“It’s a spectacular spectator sport. And it’s even more thrilling for the players. This is truly one of the most fabulous things I’ve ever done in my whole life.” The words are spoken by Marc Perreault, and he’s talking about snow polo, which celebrates it’s third year as a major attraction at Mont-Tremblant––something of a happening with an aristocratic flavour. Perreault is not just tossing around adjectives. The man has known his fair share of winter excitement. As a teenager, he was a member of Canada’s junior alpine team, and he won the Master’s world slalom championship at age 50 and 51.
Polo is one of the oldest sports around, originating in central Asia some 2,500 years ago. Snow polo, however, is very new: the first official tournament was held in St. Moritz, Switzerland, in 1986, where the event now draws 15,000 spectators annually.
“I was enjoying a beer at the end of a ski day with Justin (Fogarty) and Herbert (Ratsch), when we came up with the idea of a tournament at Tremblant,” says Perreault. “All three of us live there. We love this part of the country, and we wanted to bring another international event here.”

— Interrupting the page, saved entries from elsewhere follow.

First-principles data

[TM] IrFe3 (P4/mmm, #123), under biaxial strain of +3.6% in the (001) plane, other dimensions fixed: density of states within about 0.2 eV of the Fermi energy = 0.556 states/eV per atom, electron spin polarization in an energy window around E_F = -17.52 %, largest atomic spin magnetic moment = 2.867 Bohr magnetons, strain energy = 45.15 meV atom⁻¹, half-trace of the in-plane stress tensor (compression negative) = 15.21 GPa
[mBEEF] Y2Sb2Te3 (R-3m, #166): density of states within about 0.2 eV of the Fermi energy = 0.973 states/eV per atom
[GGA-PBEsol] InLi8 (I4/mmm, #139), keeping the Li8Ag lattice (remark: doubtful: the k-mesh, or the interpolation on it, may be too coarse): density of states within about 0.2 eV of the Fermi energy = 0.394 states/eV per atom
[r2SCAN meta-GGA] MoCr4Hf2Ta (Pmmm, #47): density of states within about 0.2 eV of the Fermi energy = 1.067 states/eV per atom
[r2SCAN meta-GGA] CoCr (P-6m2, #187): density of states within about 0.2 eV of the Fermi energy = 1.208 states/eV per atom, mean Fermi speed = 3.105 10⁵ m/s, relative total energy (P4/mmm phase taken as zero) = 101.5 meV atom⁻¹
[HSE06 hybrid DFT] WMoCo2 (P4/mmm): density of states within about 0.2 eV of the Fermi energy = 0.318 states/eV per atom, mean Fermi speed = 10.14 10⁵ m/s
[HSE06 hybrid DFT] Ni2TaIn (P4/mmm, #123), keeping the AlTaNi2 lattice: density of states within about 0.2 eV of the Fermi energy = 0.570 states/eV per atom, mean Fermi speed = 5.759 10⁵ m/s, stiffness matrix element C11 = 247.4 GPa, stiffness matrix element C12 = 316.6 GPa, stiffness matrix element C13 = 292.6 GPa, stiffness matrix element C33 = 340.3 GPa
[r2SCAN meta-GGA] CrFe3Te4 (P-43m), -3% biaxial strain in the (001) plane: density of states within about 0.2 eV of the Fermi energy = 0.850 states/eV per atom, electron spin polarization in an energy window around E_F = -2.63 %, largest atomic spin magnetic moment = 2.749 Bohr magnetons
[HSE06 hybrid DFT] W5Ta4 (I4/mmm, #139): density of states within about 0.2 eV of the Fermi energy = 0.532 states/eV per atom
[r2SCAN meta-GGA] PtVSr2O6 (Fm-3m, #225) (remark: doubtful): density of states within about 0.2 eV of the Fermi energy = 0.450 states/eV per atom
[OFR2] Ni2Pt5Fe2Si (P4/mmm, #123): density of states within about 0.2 eV of the Fermi energy = 0.924 states/eV per atom, electron spin polarization in an energy window around E_F = -50.79 %, largest atomic spin magnetic moment = 3.002 Bohr magnetons
[r2SCAN meta-GGA] ZnCa3O (Pm-3m, #221): density of states within about 0.2 eV of the Fermi energy = 0.555 states/eV per atom
[optB88-vdW] CrTiP (P-62m, #189), under biaxial strain of +0.8% in the (0001) plane: density of states within about 0.2 eV of the Fermi energy = 0.551 states/eV per atom
[HSE06 hybrid DFT] TeSe (P63/mmc, #194): density of states within about 0.2 eV of the Fermi energy = 0.558 states/eV per atom, mean Fermi speed = 8.763 10⁵ m/s
[DFT-LDA] Co2LiSi (Fm-3m, #225): density of states within about 0.2 eV of the Fermi energy = 0.606 states/eV per atom, mean Fermi speed = 3.711 10⁵ m/s
[LAK] Al4Ru5Ti (P4/mmm, #123): density of states within about 0.2 eV of the Fermi energy = 0.678 states/eV per atom
[GGA-PBEsol] Ni2PtCoSi5 (Imm2, #44): density of states within about 0.2 eV of the Fermi energy = 0.392 states/eV per atom
[DFT-LDA] Zr3SeTe5 (P3m1): density of states within about 0.2 eV of the Fermi energy = 0.319 states/eV per atom
[GGA-PBEsol] AlMn3Nb2 (P4/mmm, #123): density of states within about 0.2 eV of the Fermi energy = 1.012 states/eV per atom, electron spin polarization in an energy window around E_F = -74.68 %, largest atomic spin magnetic moment = 0.797 Bohr magnetons
[GGA-PBEsol] Zn4HgAs3 (R-3m, #166): density of states within about 0.2 eV of the Fermi energy = 0.271 states/eV per atom
[WC] TiPd2Ag4 (C2/m), at 5 GPa: density of states within about 0.2 eV of the Fermi energy = 0.470 states/eV per atom
[rev-vdW-DF2] Ag3AuBa2Ge4 (P-4m2, #115), under an applied pressure of 6 GPa: density of states within about 0.2 eV of the Fermi energy = 0.475 states/eV per atom
[GGA-PBEsol] MoPbF6 (Fm-3m, #225): density of states within about 0.2 eV of the Fermi energy = 1.002 states/eV per atom, electron spin polarization in an energy window around E_F = 100 %, largest atomic spin magnetic moment = 1.675 Bohr magnetons, relative total energy (R-3m phase taken as zero) = -24.06 meV atom⁻¹
[WC] Zr3Ir2Cu (Cmmm), -4.5% uniaxial strain along [001]: density of states within about 0.2 eV of the Fermi energy = 0.747 states/eV per atom
[r2SCAN+rVV10] TiTaSnS6 (Cm): density of states within about 0.2 eV of the Fermi energy = 0.276 states/eV per atom
[GGA-PBEsol] Hg4AgAl3 (P4/mmm): density of states within about 0.2 eV of the Fermi energy = 0.361 states/eV per atom
[TPSS] V5S4 (I4/m, #87): density of states within about 0.2 eV of the Fermi energy = 0.642 states/eV per atom
[GGA-PBEsol] Fe3V (I4/mmm, #139) (remark: doubtful): density of states within about 0.2 eV of the Fermi energy = 0.837 states/eV per atom, mean Fermi speed = 3.442 10⁵ m/s, electron spin polarization in an energy window around E_F = -44.07 %, largest atomic spin magnetic moment = 2.163 Bohr magnetons
[TPSS] Pd5Co (Cmmm, #65), under an applied pressure of 7.5 GPa (remark: doubtful: the cells may be in different spin or electronic states, so their differences needn't come from the stated change): density of states within about 0.2 eV of the Fermi energy = 1.119 states/eV per atom, electron spin polarization in an energy window around E_F = -43.09 %, largest atomic spin magnetic moment = 2.111 Bohr magnetons
[r2SCAN meta-GGA] NaSnBi (P63mc), on the lattice of NaSnSb: density of states within about 0.2 eV of the Fermi energy = 0.057 states/eV per atom
[r2SCAN meta-GGA] WRu2VN4 (P3m1, #156): density of states within about 0.2 eV of the Fermi energy = 0.683 states/eV per atom
[vdW-DF-C09] L12 Pt3V: density of states within about 0.2 eV of the Fermi energy = 1.079 states/eV per atom, mean Fermi speed = 2.494 10⁵ m/s, electron spin polarization in an energy window around E_F = 74.44 %, arithmetic mean of the Voigt and Reuss shear moduli = 124.9 GPa, E_Hill = 327.2 GPa, stiffness matrix element C11 = 395.9 GPa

After just three iterations, the organizers of Snow Polo Tremblant can certainly say, “mission accomplished.” With an economic impact of $3M as of the second year, and 60 million media impressions around the world in 2016, it has been a phenomenal success. People come from Toronto, Calgary and pretty much everywhere in Quebec to watch players from Norway, Luxembourg, France, Ghana, Argentina and, of course, Canada!

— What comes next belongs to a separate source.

{"compound": "Ta2YLaO8", "space_group": "P2, No. 3", "method": "DFT (PBEsol)", "formation energy from the elements [eV per atom]": -3.34}
{"compound": "C12H14Cl2P2O8", "space_group": "P-1, No. 2", "method": "rVV10", "shear modulus (VRH average) [GPa]": 4.87, "VRH Young's modulus [GPa]": 13.20, "Poisson's ratio (Hill)": 0.355}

The tournament takes place in March at the Gray Rocks airport. The event is free, but is also something of a jet set affair for the VIP clientele invited to attend a number of related activities. “Polo, furs and champagne go together at a snow polo gathering,” says executive producer Michèle Deslandes. A look at the sponsor list gives you an idea of the prestige of the event: Mackenzie Investments, Holt Renfrew/Ogilvy, Polo Blue by Ralph Lauren and Four Seasons Private Residences. Naturally, the Tremblant Resort Association also supports the tournament, as do the Mont-Tremblant Casino, and many other partners. “Polo Blue even sent Ignacio ‘Nacho’ Figueras, international polo star and Ralph Lauren fragrance model, to train here,” says a visibly delighted Deslandes.

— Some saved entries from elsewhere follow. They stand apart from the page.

| formula | system | functional | remark | smallest pseudocubic lattice constant [Å] | bpc (apc ≤ bpc ≤ cpc) [Å] | longest pseudocubic lattice constant [Å] |
|---|---|---|---|---|---|---|
| tetragonal (P42/nmc) Hf0.5Zr0.5O2 with La on 6.25% of the cation sites and P on 6.25% of the cation sites | stress-free, one quasi-random Hf14Zr14La2P2O64 cell | DFT (r2SCAN) | not checked against measurements; the tetragonal cell is distorted, and is tetragonal only on average | 5.114 | 5.139 | 5.231 |
| antipolar orthorhombic Pbca HfO₂ with cation fractions of 6.25% aluminum and 6.25% niobium | fully relaxed, single Hf₂₈Al₂Nb₂O₆₄ SQS | DFT (r2SCAN) | not checked against measurements | 4.974 | 5.041 | 5.199 |
| Ni-doped antipolar orthorhombic Pbca ZrO₂ with 6.25% Ni on the cation sites and 3.12% charge-compensating O vacancies on the O sites | fully relaxed, single Zr₃₀Ni₂O₆₂ SQS | DFT (LDA) | not checked against measurements | 4.976 | 5.044 | 5.185 |
| ZrO₂ in the tetragonal P42/nmc phase with 6.25% yttrium and 6.25% niobium substitution on the cation sublattice | film constrained in plane to the (001) net of the polar phase, biaxially strained by 0%, own lowest-energy orientation, alloy modeled by one Zr₂₈Y₂Nb₂O₆₄ SQS | DFT (r2SCAN) | not checked against measurements | 5.080 | 5.103 | 5.293 |
| orthorhombic HfO₂ (Pbcn, nonpolar) doped with 12.5 cation% V and 6.25 anion% N | fully relaxed, single Hf₂₈V₄O₆₀N₄ SQS | r2SCAN+rVV10 | not checked against measurements | 4.863 | 5.152 | 5.672 |
| Ti-substituted HfO₂ with the tetragonal P42/nmc structure and an Ti cation fraction of 9.38% | fully relaxed, single Hf₂₉Ti₃O₆₄ SQS | hybrid DFT (HSE06) | not checked against measurements; the tetragonal cell is distorted, and is tetragonal only on average | 5.039 | 5.059 | 5.231 |
| tetragonal (P42/nmc) Hf₀.₅Zr₀.₅O₂:Sr with Sr at a cation-site fraction of 3.12% and compensating V_O at an O-site fraction of 1.56% | film constrained in plane to the (001) net of the polar phase, biaxially strained by -1%, own lowest-energy orientation, alloy modeled by one Zr₁₆Hf₁₅SrO₆₃ SQS | r2SCAN+rVV10 | not checked against measurements | 4.996 | 5.106 | 5.209 |
| Ca-doped monoclinic ZrO₂ (P21/c) with Ca on 3.12% of cation sites and charge-compensating vacancies on 1.56% of O sites | film constrained in plane to the (001) net of the polar phase, biaxially strained by +1%, own lowest-energy orientation, alloy modeled by one Zr₃₁CaO₆₃ SQS | r2SCAN+rVV10 | not checked against measurements | 5.115 | 5.253 | 5.326 |
| tetragonal (P42/nmc) Hf0.5Zr0.5O2 with Gd on 12.5% of the cation sites and compensating vacancies on 3.12% of the O sites | clamped to the polar phase's (001) plane at +2% biaxial strain, in its own lowest orientation, one quasi-random Hf14Zr14Gd4O62 cell | DFT (r2SCAN) | not checked against measurements; the tetragonal cell is distorted, and is tetragonal only on average | 5.077 | 5.200 | 5.391 |
| non-polar orthorhombic (Pbcn) HfO2 | clamped to the polar phase's (101) plane at +1% biaxial strain, in its own lowest orientation | DFT (r2SCAN) | not checked against measurements | 5.080 | 5.134 | 5.555 |
| polar orthorhombic (Pca21) HfO2 with Sr on 3.12% of the cation sites and compensating vacancies on 1.56% of the O sites | clamped to the polar phase's (001) plane at -3% biaxial strain, in its own lowest orientation, one quasi-random Hf31SrO63 cell | DFT (r2SCAN) | not checked against measurements | 4.884 | 5.101 | 5.315 |
| Sn-substituted HfO₂ with the tetragonal P42/nmc structure and an Sn cation fraction of 18.8% | fully relaxed, single Hf₂₆Sn₆O₆₄ SQS | DFT (LDA) | not checked against measurements; the tetragonal cell is distorted, and is tetragonal only on average | 5.016 | 5.029 | 5.166 |
| m-HfO₂ (space group P21/c) with substitutional Al at 6.25% and Si at 3.12% of cation sites plus charge-compensating vacancies at 1.56% of O sites | fully relaxed, single Hf₂₉Al₂SiO₆₃ SQS | DFT (PBEsol) | not checked against measurements | 5.088 | 5.122 | 5.285 |
| tetragonal (P42/nmc) Hf0.5Zr0.5O2 with Cr on 6.25% of the cation sites and compensating vacancies on 1.56% of the O sites | stress-free, one quasi-random Hf15Zr15Cr2O63 cell | hybrid DFT (HSE06) | not checked against measurements; the tetragonal cell is distorted, and is tetragonal only on average | 5.068 | 5.088 | 5.206 |
| monoclinic (P21/c) HfO2 with Y on 12.5% of the cation sites and compensating vacancies on 3.12% of the O sites, with the dopants clustered on neighbouring sites | Hf₂₈Y₄O₆₂ cell at its equilibrium lattice parameters | DFT (r2SCAN) | not checked against measurements | 5.170 | 5.196 | 5.333 |
| tetragonal (P42/nmc) ZrO₂:Lu with Lu at a cation-site fraction of 12.5% and compensating V_O at an O-site fraction of 3.12% | fully relaxed, single Zr₂₈Lu₄O₆₂ SQS | hybrid DFT (HSE06) | not checked against measurements | 5.105 | 5.110 | 5.152 |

Competing in the tournament are four teams of three players each. Riders change horses every seven minutes so the animals stay safe and healthy. About 30 horses are needed for each game. “The relationship between polo pony and rider is unique,” notes Marc Perreault. “Polo is a team sport played by humans and animals. When we get our horses ready for a match, they can sense what’s coming, and they get excited. A good polo pony can also intuit exactly where to be, within centimeters, when the rider prepares to make a move.
“The power and elegance of horses running at full gallop is a thing of beauty,” he concludes, although clearly he could happily go on for hours!